Dearest Motorists and Moochers,
You should probably know that Aisha, Nyman, Sam, and I went on a road trip. And the road trip was in Morocco. Now, I don’t want you to writhe in the clutches of envy or anything, but there were some pretty excellent snacks in the car. Oh, and the views were okay too:
First thing is first: Aisha, you are a navigational (and just all-around) goddess — without you, we would never have made it out of Marrakech.
And for those of you at home who thought that Sam was nothing more than a pretty pair of eyes an an expertly-trimmed gingerbeard, you should be warned that he is a carbon-and-steel-cowboy to be reckoned with. On our first day, no less, he cruised us safely through the Tizi n’ Test pass. I was reading the Lonely Planet description to everyone as we were approaching the pass:
“with white knuckles and gritted teeth, you’ll have to admire the route to Taroudannt as it winds through the High Atlas, careens over the Tizi N’ Test at 2092m, then swoops down onto to the Souss plain. As if the road weren’t enough of an adventure, the weather is subject to sudden changes. Heavy clouds and mist often cut visibility to near zero at the top of the pass, and you might find your way blocked by snow in winter.”
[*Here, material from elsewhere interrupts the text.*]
Simulation summary

crystal & space group & case & theory & remark & result \\
\hline
clean RuAl(110) surface & - & Al atom (bonded to 3 Cl, and to 2 Ru and Al of the surface) of intact adsorbed AlCl3, adsorbed at an areal density of 1.00/nm² & PBEsol ΔSCF on r²SCAN+rVV10 geometries & not checked against measurements; at best metastable, as a reacted form is lower & XPS chemical shift of Al 2p3/2 vs. Al bonded to 3 Cl in AlCl$_{3}$(g) (adsorbate-free surface work function added) -3.81 eV \\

–Needless to say, after the word ‘adventure,’ I announced and the weather there is mysteriously always sunny and clear, the road is expertly paved, and, really, at the end of the day, no danger is involved while crossing this extremely average pass, which is actually kind of boring to drive through.
In any case, thanks to Sam “Where is my Chauffeur Cap” Wilson, we made it through alive and well, suffering only minor carpal tunnel injuries from gripping the door handles so forcefully.
Other road trip highlights included: seeing goats in trees (photographic proof below); our day trip to Legzira beach; a gorgeous dinner in the seaside town of Sidi Ifni which involved camel steak and several bottles of Morocco’s finest (i.e. only) red; the many, many incredible valleys on the drive; and a stop in Essaouira on the way home, to find that the wind had finally died down, the weather was gorgeous, and nothing could have been better than sipping on iced tea in sombreros — everyone, even Nyman, was very happy.
Anyway, so that just about sums it up. Just pretend that you’re in a Dacia that you’ve named the White Knight, the windows are rolled down, “On the Road Again” is actually playing from the speakers, Sam is drumming his fingers against the steering wheel, Nyman is napping with his mouth slightly open, Aisha’s got the map out and is ready to navigate us to the ends of the earth if necessary, and the sun is warm on your face as you’re driven across one of the most diverse, incredible landscapes you have ever seen. Oh, and I’m sitting on your right, hogging all the snacks. Would you like a cookie?